25 Sep (GEOL) Advait Jukar, Vertebrate Paleontology
Speaker: Advait Jukar, Florida Museum of Natural History, University of Florida
Title: The Evolution of Local Communities in Deep and Near Time
Time: Thu, 25 Sep, 4:30pm
Location: Exploratory 1309 and via Zoom (for link, email lhinnov@gmu.edu)
Host: Linda Hinnov
ABSTRACT: There is a growing body of literature that suggests that local fossil assemblages, our closest approximation of contemporaneous groups of species, can provide novel insights into the evolution of ecological structures through deep time. I have been exploring the evolution of local communities in the fossil record from a variety of angles. In this lecture, I will present three aspects of my research program: the first which explores the evolution of the local herbivore guild in South Asia over the last 20 million years, the second which explores how the size structure of the local herbivore guild varies from the Mesozoic to the Cenozoic in North America, and lastly, how the recent extinction of megafauna fundamentally changed how mammal communities are structured in the modern, arguing for an extended Anthropocene.
1 Oct (CLIM) Andrew Feldman, Terrestrial Ecology

Speaker: Dr. Andrew Feldman, NASA Goddard Space Flight Center, University of Maryland
Title: Observing large-scale vegetation response to rainfall variability
Host: Tahmidul Azom Sany
Time: Wed, 1 Oct, 1:30pm
Location: Horizon Hall, Room 4014 or via Zoom (for Zoom link, email xdu5@gmu.edu)

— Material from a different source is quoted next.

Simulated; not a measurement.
{"formula": "V6Sn2C", "space_group": "P-62m", "property": "electric field gradients and quadrupole couplings", "method": {"name": "r²SCAN", "program": "dft", "known_error": "In our tests on 74 crystals, none a known magnet or with a U, 83 quadrupole couplings lay typically 10% from the measured ones, but small ones can be far off, and in four salts with nearly degenerate d orbitals Fe's Mössbauer splittings were mostly 1.6 to 3 times too large."}, "notes": ["The gradients are for atoms at rest. Vzz is the tensor's principal value of largest size. A coupling is the size of eQVzz/h, for the isotope's tabulated quadrupole moment Q (Stone, IAEA, INDC(NDS)-0833, 2021). A site's number counts its element's sites in the structure's order.", "Spin–orbit coupling is left out, which can move the gradients at and beside Sn. In our tests it moved some heavy elements' by next to nothing, and Bi's in Bi₂Se₃ by over half.", "The remaining notes are on the crystal's structure and ground state.", "r²SCAN can give a metal moments that are too large, or that the real one lacks, and can choose the wrong order."], "caution": "Some of these results are doubtful; see the notes after them.", "structure": {"cell": {"a": 6.972, "c": 3.093}, "sites": [["V", "3f", 0.224, 0, 0], ["V", "3g", 0.6671, 0, 0.5], ["Sn", "2c", "1/3", "2/3", 0], ["C", "1b", 0, 0, 0.5]], "relaxed_in": "r²SCAN", "starting_structure": "a calculated one from the Alexandria database"}, "values": {"sites": {"V1": {"Vzz_1e21_V_per_m2": -4.83, "asymmetry": 0.24, "Vzz_axis": "at right angles to c", "isotope": "51V", "quadrupole_coupling_size_MHz": 6.07, "highest_NQR_line_MHz": 1.29}, "V2": {"Vzz_1e21_V_per_m2": -3.19, "asymmetry": 0.57, "Vzz_axis": "along c", "isotope": "51V", "quadrupole_coupling_size_MHz": 4.01, "highest_NQR_line_MHz": 0.829}, "Sn": {"Vzz_1e21_V_per_m2": 18.9, "asymmetry": 0.04}, "C": {"Vzz_1e21_V_per_m2": -0.4, "asymmetry": 0.03}}}, "ground_state": {"method": "r²SCAN", "program": "dft", "energy_above_hull_meV_per_atom": 105, "magnetic_order": "antiferromagnetic"}, "notes_on_the_results": {"notes": ["By Löwdin's projections, V1's d orbitals hold 3.97 electrons, and dxy + dx²−y² − (dxz + dyz)/2 − dz² is −0.27, with z along the axis of Vzz; V2's d orbitals hold 4.03 electrons, and dxy + dx²−y² − (dxz + dyz)/2 − dz² is −0.05, with z along the axis of Vzz. These counts move charge from anions to cations, so they compare only between sites with like neighbours, and to about 0.03 electron. A positive imbalance makes Vzz more positive, but uneven p orbitals, which aren't counted, often outweigh it.", "At Sn and C, a coarser mesh of k-points may change the gradient by up to a quarter, or by 0.04 × 10²¹ V/m² where it is small.", "The gradients are those of the magnetic state, whose order, uneven filling of the orbitals or slight distortion can give a site a gradient or an asymmetry that the structure's symmetry forbids. Where it makes a site's atoms differ, the largest is given. Vzz runs from −4.83 to −4.53 at V1 and from −3.19 to −2.87 at V2. An NQR line leaves out the hyperfine field of that order, which would split it."]}, "run_times": {"this_property": ["r²SCAN single point with electric field gradients, 2 runs (18 atoms, spin-polarised): 67 s (330 k-points) and 1.9 min (728 k-points) on 16 vCPUs (AMD EPYC).", "r²SCAN single point (18 atoms, 384 k-points, spin-polarised): 93 s on 16 vCPUs (AMD EPYC).", "Together these used 73 vCPU-minutes."]}}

Abstract: Vegetation directly influences global water, carbon, and energy cycles by regulating fluxes between the surface and lower atmosphere. There is therefore a need to understand vegetation functioning (e.g., photosynthesis, transpiration) response to climate forcing and feedbacks on the atmosphere. To a first order, it is well understood where vegetation is limited by water, temperature, and/or light globally at seasonal timescales. For example, soil moisture nonlinearly controls vegetation functioning, leading to more water limitation in arid environments and energy limitation in humid environments. However, in practice, vegetation functioning is highly spatiotemporally variable due to a range of factors; even in dry locations, the total water availability year to year only explains a fraction of the vegetation functioning variability. Here, I evaluate vegetation responses to two sources of underexplored variability: daily rainfall intermittency (rainfall pulses and dry spell dynamics) as well as sub-seasonal scale droughts. I ask: what are the spatial patterns for how vegetation responds to rainfall variability and extremes? In the first case, I present a global study that evaluates vegetation sensitivity to effects of daily rainfall variability. We find that satellite-based vegetation indices are sensitive to daily rainfall variability across 42 percent of the vegetated land surfaces, and follow moisture gradients in their signs of responses. In the second case, I present results from a NASA ECOsystem Spaceborne Thermal Radiometer Experiment on Space Station (ECOSTRESS) study evaluating gradients of ecosystem sensitivity to drought. We find that there is a tendency for drier ecosystems to have higher drought sensitivities, but with large spatial variability of responses. Ultimately, these results highlight the complexity of vegetation functioning and coupling with the atmosphere under moisture variability at sub-seasonal timescales. Furthermore, these rainfall variability features are only becoming more variable.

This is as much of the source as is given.